Let's delve a bit deeper into each of those functions, beginning with hedging. Hedging is fundamentally about risk management. Think of it as a form of insurance. It's a strategy used to offset potential losses in an investment by taking an opposite position in a related derivative. The goal here is to balance the scales, ensuring that any adverse price movements in the underlying assets are counterbalanced by gains from the derivative position.
For instance, in our WTI forward contract scenario, imagine a trader who is part of an oil refining company's procurement team. This company regularly purchases oil to convert into products like gasoline and jet fuel.
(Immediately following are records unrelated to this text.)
crystal & symmetry & method & ΔE_f [eV per atom] & experiment \\
\hline
K₃Re₂NCl₁₀ & I4/mmm & r²SCAN+rVV10 & -1.46 & - \\
Rh₅Pt & P4/mmm & r2SCAN & -0.01 & - \\
ScNbCu & P4/nmm & r2SCAN & -0.06 & - \\
Sc₆NbAl₃ & P2₁/m & r2SCAN & -0.25 & - \\
Ba4SrCa3 & Pmn21 & r2SCAN & -0.02 & - \\
BaMg₂GeSi & I4mm & r2SCAN & -0.48 & - \\
ordered Hf₀.₇Zr₀.₃ & Immm & r2SCAN & 0.05 & - \\
Mg2SnS4 & P4122 & r2SCAN & -1.16 & - \\
CsTlGa2Br8 & R-3 & r²SCAN+rVV10 & -1.20 & - \\
Rb₂Sc₂US₆ & C2/m & r²SCAN+rVV10 & -1.97 & - \\
BaNi9P5 & P63/mmc & r2SCAN & -0.72 & - \\
Li₂CuO₂F & C2/m & r2SCAN & -1.88 & - \\
BaMo6Te6 & P-6 & r²SCAN+rVV10 & -0.56 & - \\
Dy₂Ir₃Ge₅ & Ibam & r2SCAN & -0.79 & - \\
WRuP & Pnma & r2SCAN & -0.36 & - \\
Li₂MnHfS₄ & P2/m & r2SCAN & -1.55 & - \\
C₁₂H₈O₁₀P₂W₂ & P1̄ & r²SCAN+rVV10 & -0.54 & - \\
CoNiRh₂ & P4/mmm & r2SCAN & 0.00 & - \\
Gd(NO₃)₃·6H₂O & P1̄ & r²SCAN+rVV10 & -1.09 & formation enthalpy = -3038 kJ/mol for Gd(NO3)3(H2O)6, or -1.016 eV/atom (triclinic) \\
Ta₃Nb₄V & P4/mmm & r2SCAN & 0.01 & - \\
Ag3WCl8 & C222 & r²SCAN+U+rVV10 & -0.73 & - \\
C13H14FIN2 & P-1 & r²SCAN+rVV10 & -0.09 & - \\
Mg₃PdAu & Cmcm & r2SCAN & -0.56 & - \\
La5PdSe8 & I-4 & r²SCAN+rVV10 & -2.05 & - \\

We ran BLYP on HfZrO4 [P-4m2] (+2.4% biaxial strain in the (001) plane) and found that its volume per atom is 12.3 Å^3/atom.
We ran PBE+D3(BJ) on AlBNP [P-6m2] (external pressure of 1 GPa) and found that its volume per atom is 14.4 Å^3/atom.
When Ca2CdGe [Fmmm] is calculated with PET-OMat-S (machine-learned potential), the volume per atom is 25.8 Å^3/atom.
When GaN (gallium mononitride) [R-3m] is calculated with PBEsol, the volume per atom is 11.9 Å^3/atom. In the lab, GaN (P63mc) shows a volume of 11.52 Å³/atom (diffraction).
We ran LDA on CsK2 [P63/mmc] (remark: doubtful) and found that its volume per atom is 75.0 Å^3/atom. Experimentally, CsK2 (P63/mmc) has a volume of 87.50 Å³/atom (diffraction).
When Au2AgInSn [P-6m2] is calculated with PBEsol, the volume per atom is 21.8 Å^3/atom.
We ran PBE on Y2In2AlN5 [Imm2] (external pressure of 9 GPa) and found that its volume per atom is 12.3 Å^3/atom.
We ran PBE+U on Na2CoInF7 [Ima2] and found that its volume per atom is 14.2 Å^3/atom.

1. hexagonal H4NF [P63mc, #186], +2.25% shear deformation between [1-100] and [0001]: PBEsol strain energy 0.087 meV atom⁻¹, τ_shear 0.110 GPa
2. hexagonal Al3Zr3C5 [P63/mmc, #194], biaxially strained by +2% in the (0001) plane, cell otherwise fixed: PET-MAD-S 1.6 (machine-learned potential) strain energy 15.07 meV atom⁻¹, avg. in-plane stress (+ = tension) 9.455 GPa
3. Ta2W [Fmmm], +1.5% uniaxial strain along [100]: PET-OMAD-S (machine-learned potential) strain energy 1.483 meV atom⁻¹, σ (uniaxial, tension positive) 1.864 GPa
4. monoclinic NiCoZr2Si4 [Pm, #6], (001) biaxial strain, ε = +1.5%: CHGNet 0.3.0 (machine-learned potential) strain energy 2.498 meV atom⁻¹, avg. in-plane stress (+ = tension) 1.642 GPa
We ran r2SCAN on Ca3Ni6Cu2Al (space group C2/m) and found that its density of states within about 0.4 eV of the Fermi level is 0.607 states/eV per atom.
We ran WC on Fe6SiSn2 (space group P-62m, #189) and found that its volume is 13.5 Å³/atom.
When a neutral vacant germanium site (site 1 of 2) in Ge2Si5 (space group I-4m2, #119) (70-atom cell) is calculated with r2SCAN, the mean outward shift of the defect site's first shell of neighbours is -0.298 Å and the largest shift of a host atom is 0.406 Å.
We ran PBEsol on the SnPbS2(10-10) surface (space group P-3m1, #164) (8.3 Å film) (remark: doubtful: the cells may differ in a second way, such as a distortion that only some of them made, so their differences needn't come from the stated change) and found that its ionization energy is 4.43 eV.
When the (110) surface of Co2PtNiAl2 (space group P4mm) (7.9 Å film) is calculated with vdW-DF2, the net moment is 0.27 μB/atom.
When the NaAsS2(100) surface (space group C2/c, #15) (13.2 Å film) is calculated with LDA (remark: doubtful: it includes the strain energy of another functional's geometry), the surface energy is 0.40 J/m2.
We ran r2SCAN on In2CdSiAs4 (space group I-42m, #121) and found that its lattice constant a is 6.013 Å and its lattice constant c is 11.58 Å.
We ran MACE-MPA-0 (machine-learned potential) on Ni2Pt7Cu5W2 (space group I-42m, #121) and found that its transverse speed of sound in a polycrystal is 2.171 km/s and its elastic Debye temperature is 301.8 K.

If the expectation is that oil prices will climb in the near future, securing a forward contract to buy oil at today's price for delivery in three months time acts as a hedge. This move locks in the cost protecting the company from the impact of rising prices.
On the flip side, we have speculation. Speculation is all about the pursuit of profit through calculated risk. Speculators are the risk takers of the financial world engaging in transactions based on anticipated market movements to earn returns. This involves buying or selling derivatives with the expectation of a favorable shift in value. Returning to our example of the WTI Forward contract, a macro investor predicting an upswing in oil prices over the next quarter might choose to go long an oil forward contract agreeing to buy oil at a fixed price through that forward contract. This speculative move isn't about reducing exposure, but using the traders' insights to turn a profit. So in summary, derivatives are dual natured. They can be powerful shields against market volatility or tools wielded in the pursuit of financial gain.